Sunday, May 17, 2009

Gyspy Guitar, Yet Again

Limehouse Blues
Limehouse Blues
was composed by Philip Braham and was originally sung with words by Douglas Furber. The song has long since become a improvisational instrumental and one, like Brazil, I heard on an old but astounding Django Reinhardt/Stephane Grappeli recording.

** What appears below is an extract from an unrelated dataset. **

At the r²SCAN+rVV10 level, the reaction Al(CO)* + 3 F* → Al vacancy + AlF3(CO)(g) at a top Al atom (originally bonded to 3 F and 3 O) on fluorinated α-Al$_{2}$O$_{3}$ (0001) surface with an F coverage of 10.2 nm⁻² (reconstructed surface, 1.37 nm² cell) (remark: not checked against measurements; the starting site has a lower form; the surface has many rebuilt forms, and lower ones may exist) shows a desorption energy of the volatile etch product of 4.89 eV. At the RPBE//r²SCAN+rVV10 level, the reaction Hf(Me2amd)3* + F* → Hf vacancy + HfF(Me2amd)3(g) (Me2amd = N,N'-dimethylacetamidinate) at a top Hf atom (originally bonded to already come out onto the surface, 6.3 Å from its site, and has 6 F) on fluorinated (-111) facet of m-HfO$_{2}$ carrying 18.3 F per square nanometre (reconstructed surface, 1.31 nm² cell) (remark: not checked against measurements; the surface has many rebuilt forms, and lower ones may exist; the surface is metastable, as it has a lower form) shows a desorption energy of the volatile etch product of -0.16 eV. According to r²SCAN+rVV10, the reaction La(acac)3* → La vacancy + La(acac)3(g) at a top La atom (originally bonded to 9 F) on LaF$_{3}$(0001) facet (A = 1.33 nm² per surface cell) (remark: not checked against measurements; a state may be metastable) has a desorption energy of the volatile etch product of 5.08 eV. At the rev-vdW-DF2//r²SCAN+rVV10 level, the reaction Zr(OCH3)* + 3 F* → Zr vacancy + ZrF3(OCH3)(g) at a top Zr atom (originally bonded to 6 F) on beta-ZrF$_{4}$ (-111) (A = 1.80 nm² per surface cell) (remark: not checked against measurements) shows a desorption energy of the volatile etch product of 2.30 eV. At the HSE06-D3(BJ)//r²SCAN+rVV10 level, the reaction InCl3(N2H4)2* + 3 H* (on O) → In vacancy holding 3 H + InCl3(N2H4)2(g) at a top In atom (originally bonded to 5 O) on bare bixbyite-type In$_{2}$O$_{3}$(111) (A = 1.78 nm² per surface cell) (remark: not checked against measurements; a state may be metastable) shows a desorption energy of the volatile etch product of 3.47 eV. According to r²SCAN+rVV10, the reaction Al(HCOO)2* + F* → AlF(HCOO)2(g) at the added Al atom (originally bonded to 5 F) on α-AlF$_{3}$(01-12) with an added AlF$_{3}$ monomer (A = 1.92 nm² per surface cell) (remark: not checked against measurements) has a desorption energy of the volatile etch product of 4.37 eV. At the rev-vdW-DF2//r²SCAN+rVV10 level, the reaction Zr(CH3)3* + F* → Zr vacancy + ZrF(CH3)3(g) at a top Zr atom (originally bonded to already come out onto the surface, 6.4 Å from its site, and has 6 F) on fluorinated monoclinic ZrO2(-111), with 18.0 F per nm² (in a rebuilt form of the surface, 1.33 nm² cell) (remark: not checked against measurements; the surface has many rebuilt forms, and lower ones may exist; the surface is metastable, as it has a lower form) shows a desorption energy of the volatile etch product of 1.67 eV. At the RPBE//r²SCAN+rVV10 level, the reaction Sc(PMe3)2* + 3 F* → Sc vacancy + ScF3(PMe3)2(g) at a top Sc atom (originally bonded to 5 F) on fivefold-coordinated site on ScF$_{3}$(100) (A = 1.62 nm² per surface cell) (remark: not checked against measurements; a state may be metastable; includes a rearrangement of the surface; the vacancy's form may be peculiar to r2SCAN+rVV10) shows a desorption energy of the volatile etch product of 1.41 eV. At the r²SCAN+rVV10 level, the reaction ZnCl2(N2H4)* + 2 H* (on O) → Zn vacancy holding 2 H + ZnCl2(N2H4)(g) at a top Zn atom (originally bonded to 3 O) on unmodified (10-10) surface of B4-type (wurtzite) ZnO (A = 1.34 nm² per surface cell) (remark: not checked against measurements; a state may be metastable) shows a desorption energy of the volatile etch product of 3.87 eV. At the ωB97M-V//r²SCAN+rVV10 level, the reaction Hf(Me2amd)* + 3 F* → Hf vacancy + HfF3(Me2amd)(g) (Me2amd = N,N'-dimethylacetamidinate) at a top Hf atom (originally bonded to 6 F) on HfF$_{4}$ (amorphous) (A = 1.39 nm² per surface cell) (remark: not checked against measurements; one site of one small amorphous model) shows a desorption energy of the volatile etch product of 3.79 eV. At the r²SCAN+rVV10 level, the reaction Ga(acac)* + 2 F* → Ga vacancy + GaF2(acac)(g) at a top Ga atom (originally bonded to 5 F) on fivefold-coordinated site on GaF$_{3}$(01-12) (A = 2.01 nm² per surface cell) (remark: not checked against measurements) shows a desorption energy of the volatile etch product of 4.90 eV. According to r²SCAN+rVV10, the reaction Ga(TMEDA)* + 3 F* → Ga vacancy + GaF3(TMEDA)(g) (TMEDA = tetramethylethylenediamine) at a top Ga atom (originally bonded to 3 F and 2 O) on F-terminated β-Ga$_{2}$O$_{3}$(010) (11.6 F/nm²) (A = 1.37 nm² per surface cell) (remark: not checked against measurements; the surface is metastable, as it has a lower form) has a desorption energy of the volatile etch product of 5.47 eV. According to ωB97M-V//r²SCAN+rVV10, the reaction HfBr4* → Hf vacancy + HfBr4(g) at a top Hf atom (originally bonded to 6 F) on HfF$_{4}$(100) facet (A = 1.52 nm² per surface cell) (remark: not checked against measurements; a state may be metastable) has a desorption energy of the volatile etch product of 2.07 eV.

Reinhardt/Grappeli, Limehouse Blues

The lyrics:
And those weird China blues
Never go away
Sad, mad blues
For all the while they seem to say

Oh, Limehouse kid
Oh, oh, Limehouse kid
Goin' the way
That the rest of them did
Poor broken blossom
And nobody's child
Haunting and taunting
You're just kind of wild

Oh, Limehouse blues
I've the real Limehouse blues
Can't seem to shake off
Those real China blues
Rings on your fingers
And tears for your crown
That is the story
Of old Chinatown

Rings on your fingers
And tears for your crown
That is the story
Of old Chinatown

Here is my version of Limehouse Blues. The guitar I am playing was made by David Hodson shortly before his death, and was a replica of Reinhardt's guitar in the Louvre. I say "was" because a local repairman (a monkey with a can of Krylon and a wrench, as it turned out) took a barely visible hairline face crack and made it into a disaster by forcing the crack open, pouring glue onto it, then sanding it after the glue dried. The guitar's face has since been lovingly and painstakingly restored by someone with the talent and expertise to do it, but there were some really intense moments.

Swing Gitane
Despite his fame as a gypsy guitarist, "Swing Gitane" is one of the few gypsy melodies that Django Reinhardt recorded and kept for a time in his repertory. "Swing Gitane" means "Swing Gypsy." My version is certainly more Swing than gypsy, but it is a very compelling minor key song. It has built in both swing and drive while retaining some of the eastern European flavor of earlier versions.

I am not a gypsy jazz player, instead having my roots more in electric archtop playing, but the allure of these guitars is hard to resist.